The 33-year-old British actress embraced her eczema and stretch marks in a post Tuesday after publicly taking a "hard pass" on Kardashian's new body makeup collection.
Jamil re-posted a tweet on Instagram where she detailed how eczema and Ehlers Danlos Syndrome have affected the appearance of her body.
"I have such severe eczema all over that my legs are covered in huge patches of pigment loss from scratching. I have a tonne of stretch marks, and because I have Ehlers Danlos Syndrome, *every* time I cut, I scar," she wrote. "I *refuse* to have these normal human marks weaponised against me."
In the caption, Jamil rejected societal pressure to cover up her scars and stretch marks with makeup.
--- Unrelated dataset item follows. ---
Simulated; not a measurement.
{"material": "amorphous Al₀.₇Ti₀.₃O₁.₆₅ on monolayer WSe₂", "family": "amorphous insulators on monolayer channels", "design": {"channel": "WSe2", "host": "Al", "guest": "Ti", "share": 0.3, "nitrogen": 0}, "what": "one periodic stack of amorphous Al₀.₇Ti₀.₃O₁.₆₅ and monolayer WSe₂, with two interfaces", "formula": "Al36Ti16W12H8O90Se24", "method": "A stack is periodic, with one perfect trigonal prismatic sheet of 12 formula units between the two faces of a film of the insulator. The film was melted and quenched alone by the learned potential PET-MAD, with every mass set to 25 u, and four hydrogens on each face, which extra anions balance (two H₂O in an oxide). Restraints kept it within 21 Å, the anions apart, and each hydrogen on an anion near its face. That potential, with D3's dispersion, laid the sheet on the film and set the stack's height. Then r²SCAN+rVV10 relaxed its atoms for up to about eight steps at Γ, and r²SCAN at one other k-point lined up the sheet and the film's middle by the potentials at their atoms. The insulator's edges are medians over 6 cells of the glass alone, which PET-MAD quenched and r²SCAN relaxed. They are from PBE0 with 1/ε∞ of exact exchange, in one snapshot of PET-MAD's zero-point and 300 K vibrations. The sheet is cut from the 2H crystal, as r²SCAN+rVV10 relaxes that. Its edges are the free sheet's in HSE06, each moved as spin–orbit coupling moves r²SCAN's. The code is our DFT code, but for the crystal, the spin–orbit shifts and the glass's ε∞, which are VASP's.", "check_against_measurements": {"summary": "This method failed its check, against 20 barriers for holes by photoemission on MoS₂ and WS₂ of one or more layers. A change of insulator was 1.31 eV off (root mean square), where 0.5 was allowed and predicting no change gives 1.28. The values were 1.0 eV off, and the worst, one each of TiO₂ and ZnO, 2.5 eV. Three changes of channel on silica were 0.95 eV off, against 0.57. Six conduction edges by internal photoemission were from 0.4 eV too low to 1.4 eV too high. These figures are from before hydrogen was tethered to the anions in the melt. The channel's gap, which the barrier for electrons subtracts, is unchecked, as are the density, the permittivity and the bonds.", "properties": {}}, "caveats": ["The barriers rest on the dipoles of the film's faces, which the potential and the assumed amount of hydrogen set, and the standard errors leave that out. The potential feels no long-range field, and nothing keeps a film unpolarised. So a stack's barriers are for the film's middle, between faces whose own can differ by 2 eV. An insulator that is grown on a sheet may meet it quite differently, and its screening of the sheet's gap isn't included.", "A stack has a gap if r²SCAN gives it over 0.3 eV at its one k-point. The others are averaged in, and the mean is unsound if they are the majority.", "By our own rule, a cell is partly crystallised if its cations' strongest Bragg peak is over half a perfect crystal's. Glassy ones have 0.15 to 0.4 of it, and some lie between.", "The hybrid's gaps of these glasses can miss those of real films by about 2 eV either way. Silica's is 9.9 eV against a measured 8.9 (Afanas'ev and Stesmans, 2000).", "The quick quench leaves defects in some films, such as molecules of water, or silicon with under four anions."], "this_stack": {"electron_barrier_ev": 1.068, "hole_barrier_ev": 3.217, "r2scan_gap_at_one_k_point_ev": 1.683}, "mean_of_all_stacks": {"electron_barrier_ev": 0.297, "hole_barrier_ev": 3.999, "percent_with_a_gap": 87.5}, "partly_crystallised": false, "strongest_bragg_peak_of_the_cations": 0.204, "closest_pair_across_without_hydrogen": {"atoms": "Se–O", "angstrom": 3.07}, "hydrogens_on_no_anion": 0, "oxygens_with_two_or_more_hydrogens": 1, "quench_ps": 15.0, "structure_from_learned_potential": {"lattice_angstrom": [[11.424, 0.0, 0.0], [-5.712, 9.894, 0.0], [0.0, 0.0, 25.054]], "sites_fractional": [["W", 0.1458, 0.6645, 0.0675], ["Se", 0.8122, 0.3306, 0.0016], ["Se", 0.8135, 0.3319, 0.1343], ["W", 0.3122, 0.9976, 0.0676], ["Se", 0.9793, 0.6646, 0.0011], ["Se", 0.9793, 0.6645, 0.1342], ["W", 0.144, 0.1626, 0.0661], ["Se", 0.814, 0.8324, 0.0016], ["Se", 0.8126, 0.8307, 0.1341], ["W", 0.3125, 0.5, 0.066], ["Se", 0.9774, 0.1641, 0.0008], ["Se", 0.9805, 0.1653, 0.1337], ["W", 0.4788, 0.8311, 0.0682], ["Se", 0.1449, 0.4983, 0.0003], ["Se", 0.1473, 0.4983, 0.1335], ["W", 0.4802, 0.331, 0.0662], ["Se", 0.1456, 0.9961, 0.0006], ["Se", 0.1459, 0.9988, 0.1337], ["W", 0.6471, 0.6649, 0.0673], ["Se", 0.3125, 0.3312, 0.9999], ["Se", 0.3107, 0.3315, 0.13], ["W", 0.8133, 0.9982, 0.0681], ["Se", 0.4814, 0.667, 0.0007], ["Se", 0.4794, 0.6633, 0.1333], ["W", 0.6459, 0.1651, 0.0684], ["Se", 0.3132, 0.8313, 0.0014], ["Se", 0.3121, 0.8311, 0.1342], ["W", 0.8132, 0.4979, 0.0676], ["Se", 0.4798, 0.1632, 0.0011], ["Se", 0.4785, 0.1657, 0.1339], ["W", 0.9797, 0.8312, 0.0678], ["Se", 0.6477, 0.4987, 0.0006], ["Se", 0.6447, 0.4967, 0.1331], ["W", 0.9797, 0.3319, 0.0674], ["Se", 0.6456, 0.9979, 0.0029], ["Se", 0.6462, 0.998, 0.1347], ["Al", 0.0933, 0.7279, 0.6296], ["O", 0.9793, 0.6295, 0.3697], ["O", 0.2194, 0.3158, 0.7958], ["Al", 0.2422, 0.5812, 0.2936], ["O", 0.764, 0.1803, 0.4818], ["O", 0.5151, 0.8827, 0.4551], ["O", 0.0034, 0.1281, 0.7158], ["O", 0.6678, 0.867, 0.53], ["O", 0.6815, 0.4125, 0.6231], ["Al", 0.057, 0.2153, 0.655], ["Al", 0.8276, 0.2453, 0.4056], ["Ti", 0.1461, 0.5199, 0.4212], ["O", 0.421, 0.4235, 0.6206], ["Al", 0.6, 0.004, 0.7326], ["Al", 0.6516, 0.4204, 0.757], ["Ti", 0.4226, 0.6802, 0.7387], ["Ti", 0.3251, 0.4506, 0.4926], ["Al", 0.1261, 0.166, 0.5129], ["Al", 0.5144, 0.3536, 0.6405], ["O", 0.7089, 0.7292, 0.8761], ["Al", 0.3097, 0.0361, 0.4846], ["O", 0.6999, 0.3815, 0.4885], ["O", 0.2594, 0.7886, 0.6549], ["O", 0.3552, 0.1011, 0.4209], ["O", 0.4035, 0.3401, 0.2434], ["Ti", 0.799, 0.0983, 0.8471], ["O", 0.4409, 0.8544, 0.743], ["Al", 0.0335, 0.768, 0.52], ["O", 0.5918, 0.5107, 0.7953], ["O", 0.116, 0.6189, 0.2657], ["O", 0.1091, 0.4836, 0.3409], ["O", 0.9637, 0.3912, 0.7451], ["O", 0.3948, 0.4998, 0.7184], ["Al", 0.4404, 0.1329, 0.6982], ["O", 0.1783, 0.5192, 0.494], ["O", 0.2378, 0.0989, 0.5328], ["Al", 0.3579, 0.7387, 0.617], ["Ti", 0.6568, 0.3348, 0.3456], ["O", 0.0764, 0.7424, 0.7388], ["O", 0.4434, 0.3969, 0.4702], ["O", 0.6592, 0.9226, 0.3584], ["O", 0.4147, 0.6069, 0.8067], ["O", 0.6985, 0.0838, 0.5751], ["O", 0.3079, 0.9896, 0.7337], ["O", 0.661, 0.1563, 0.8912], ["Al", 0.3397, 0.2649, 0.3089], ["Al", 0.773, 0.0479, 0.6294], ["Al", 0.8457, 0.9281, 0.525], ["O", 0.1651, 0.8722, 0.4757], ["O", 0.7146, 0.34, 0.801], ["O", 0.9089, 0.8692, 0.7008], ["O", 0.9376, 0.3972, 0.5434], ["O", 0.8378, 0.3388, 0.3422], ["Ti", 0.5619, 0.9586, 0.5244], ["O", 0.2342, 0.6267, 0.7328], ["Al", 0.8818, 0.4592, 0.4863], ["Ti", 0.3915, 0.4472, 0.7849], ["O", 0.4432, 0.4561, 0.3278], ["O", 0.5114, 0.3118, 0.7159], ["O", 0.191, 0.2616, 0.3314], ["O", 0.982, 0.5576, 0.8362], ["Ti", 0.0711, 0.1679, 0.3811], ["Ti", 0.3428, 0.0378, 0.3561], ["Ti", 0.5993, 0.7193, 0.4811], ["O", 0.9601, 0.6359, 0.4729], ["O", 0.9072, 0.2777, 0.8498], ["Al", 0.8347, 0.5118, 0.652], ["Ti", 0.7833, 0.6662, 0.2926], ["O", 0.6856, 0.7981, 0.7636], ["Al", 0.7077, 0.6922, 0.8085], ["O", 0.8323, 0.9369, 0.607], ["O", 0.4695, 0.2274, 0.3304], ["Al", 0.9097, 0.7194, 0.7205], ["O", 0.8971, 0.0505, 0.8011], ["O", 0.6366, 0.6289, 0.2518], ["O", 0.4469, 0.614, 0.5189], ["Al", 0.8327, 0.9522, 0.7372], ["O", 0.444, 0.6876, 0.6612], ["O", 0.4815, 0.0804, 0.505], ["Ti", 0.266, 0.0118, 0.8051], ["O", 0.1616, 0.388, 0.6707], ["O", 0.0903, 0.6791, 0.5627], ["Al", 0.0758, 0.1595, 0.7798], ["O", 0.5766, 0.1133, 0.6953], ["Al", 0.1112, 0.5299, 0.5551], ["Al", 0.4619, 0.518, 0.2609], ["O", 0.4303, 0.9426, 0.3489], ["Al", 0.2613, 0.8049, 0.7249], ["O", 0.4317, 0.8574, 0.5677], ["Al", 0.2381, 0.0795, 0.6025], ["O", 0.9856, 0.9908, 0.3525], ["O", 0.9554, 0.7979, 0.2742], ["O", 0.2469, 0.5686, 0.5995], ["Al", 0.0756, 0.9263, 0.316], ["O", 0.1421, 0.0567, 0.7994], ["O", 0.2101, 0.3268, 0.5394], ["O", 0.393, 0.1675, 0.6352], ["O", 0.9497, 0.1088, 0.5242], ["O", 0.1375, 0.905, 0.6166], ["O", 0.921, 0.2066, 0.6189], ["O", 0.7677, 0.746, 0.3525], ["O", 0.3788, 0.6703, 0.3398], ["Al", 0.6239, 0.2066, 0.4708], ["O", 0.4352, 0.1392, 0.8268], ["O", 0.1016, 0.1014, 0.623], ["O", 0.7275, 0.9938, 0.6961], ["O", 0.9519, 0.4053, 0.4347], ["O", 0.5366, 0.6855, 0.411], ["O", 0.7835, 0.4998, 0.2958], ["O", 0.6516, 0.4454, 0.3924], ["O", 0.9016, 0.1478, 0.3889], ["O", 0.8772, 0.7212, 0.7938], ["O", 0.0069, 0.5394, 0.6527], ["Al", 0.4143, 0.5512, 0.3737], ["O", 0.1397, 0.1634, 0.444], ["Ti", 0.4888, 0.8367, 0.3836], ["O", 0.7777, 0.9865, 0.9014], ["O", 0.6867, 0.6284, 0.4869], ["Al", 0.0295, 0.7218, 0.8085], ["O", 0.7918, 0.537, 0.7188], ["Al", 0.3352, 0.4988, 0.6449], ["Al", 0.0993, 0.7528, 0.417], ["Ti", 0.8038, 0.9069, 0.3822], ["Al", 0.8935, 0.3871, 0.8044], ["O", 0.6562, 0.0707, 0.7975], ["O", 0.2372, 0.0701, 0.3], ["Al", 0.6012, 0.1774, 0.8294], ["Al", 0.0883, 0.4823, 0.7002], ["Al", 0.6171, 0.4672, 0.4598], ["O", 0.8122, 0.887, 0.4526], ["O", 0.9228, 0.7002, 0.6447], ["Al", 0.8652, 0.2093, 0.5447], ["O", 0.1572, 0.8824, 0.3661], ["O", 0.218, 0.6965, 0.4166], ["O", 0.182, 0.844, 0.8354], ["O", 0.3291, 0.5454, 0.246], ["Ti", 0.9596, 0.5153, 0.3216], ["O", 0.944, 0.8481, 0.5461], ["O", 0.6517, 0.2101, 0.4014], ["O", 0.2742, 0.4603, 0.4167], ["Ti", 0.9622, 0.8983, 0.626], ["O", 0.6407, 0.1677, 0.2814], ["H", 0.7289, 0.1786, 0.288], ["H", 0.5778, 0.0815, 0.2978], ["H", 0.1208, 0.6763, 0.2368], ["H", 0.3576, 0.2985, 0.2106], ["H", 0.7602, 0.8939, 0.893], ["H", 0.0418, 0.5595, 0.8638], ["H", 0.6273, 0.6801, 0.8964], ["H", 0.599, 0.0925, 0.9168]]}, "structure_after_r2scan": {"lattice_angstrom": [[11.424, 0.0, 0.0], [-5.712, 9.894, 0.0], [0.0, 0.0, 25.054]], "sites_fractional": [["W", 0.1254, 0.6563, 0.0679], ["Se", 0.7929, 0.3238, 0.0016], ["Se", 0.7936, 0.3242, 0.1349], ["W", 0.2925, 0.9906, 0.0679], ["Se", 0.9592, 0.6569, 0.0012], ["Se", 0.959, 0.6566, 0.1349], ["W", 0.1235, 0.1547, 0.0666], ["Se", 0.7941, 0.8247, 0.0017], ["Se", 0.7925, 0.8231, 0.1348], ["W", 0.2928, 0.4924, 0.0666], ["Se", 0.9574, 0.1564, 0.0007], ["Se", 0.9598, 0.157, 0.1345], ["W", 0.4593, 0.8233, 0.0683], ["Se", 0.1249, 0.4907, 0.0004], ["Se", 0.1272, 0.4904, 0.1344], ["W", 0.46, 0.3233, 0.0667], ["Se", 0.1255, 0.9887, 0.0006], ["Se", 0.1259, 0.9909, 0.1345], ["W", 0.6267, 0.6569, 0.0675], ["Se", 0.2919, 0.3234, 0.0002], ["Se", 0.29, 0.3231, 0.131], ["W", 0.7928, 0.9905, 0.0681], ["Se", 0.461, 0.6588, 0.0005], ["Se", 0.46, 0.6561, 0.134], ["W", 0.6258, 0.1573, 0.0684], ["Se", 0.2927, 0.8234, 0.0015], ["Se", 0.2922, 0.8236, 0.1347], ["W", 0.7928, 0.4903, 0.0679], ["Se", 0.4596, 0.1559, 0.0008], ["Se", 0.4588, 0.1578, 0.1346], ["W", 0.9598, 0.8236, 0.0681], ["Se", 0.6272, 0.4907, 0.0005], ["Se", 0.6251, 0.4894, 0.134], ["W", 0.96, 0.3239, 0.0678], ["Se", 0.6252, 0.9898, 0.0024], ["Se", 0.6259, 0.9903, 0.1351], ["Al", 0.0973, 0.7287, 0.6301], ["O", 0.9859, 0.6338, 0.3693], ["O", 0.222, 0.3162, 0.7955], ["Al", 0.2482, 0.5855, 0.2933], ["O", 0.7702, 0.1828, 0.4816], ["O", 0.5209, 0.8868, 0.4551], ["O", 0.0062, 0.1298, 0.7158], ["O", 0.6748, 0.869, 0.5293], ["O", 0.6865, 0.413, 0.6232], ["Al", 0.0617, 0.2173, 0.6554], ["Al", 0.834, 0.2482, 0.4049], ["Ti", 0.1519, 0.5239, 0.4204], ["O", 0.4263, 0.425, 0.6215], ["Al", 0.6037,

"Seeing more and more companies sell *always marketing at women* make up that is for your body, to cover all your 'flaws,'" the star wrote. "This is a nightmare for your clothes, furniture, bedsheets, bank account, especially if you are tall or curvy, as you need so much extra."
"Yes I understand we should all be allowed to do whatever makes us feel good, but can we not also question why fully disguising our entire natural selves makes us feel better? Why do we feel bad about ourselves? Who did that? who profits off it?" she asked. "Isn't there something a BIT off about making people's happiness and confidence lie in doll-like perfection? I'm finding it all deeeeeply suspicious myself..."
Jamil had called out Kardashian in a tweet Monday after the television personality announced her KKW Beauty body collection, which Kardashian says she uses to cover her psoriasis.
"Hard pass," Jamil wrote. "I'd rather just make peace with my million stretch marks and eczema. Taking off my mascara is enough of a pain in the arse. Save money and time and give yourself a damn break."
Jamil engaged with social media users Monday evening on Twitter, explaining how her approach is to go after "the product and the seller, not the consumer."
"Where am I shaming the people who want to wear make up? I'm shaming the people who have made us think we NEED to be 'flawless' to be acceptable. Showing no normal bodies with normal marks in media is part of what fuels the bullying and shaming," she responded to one critic.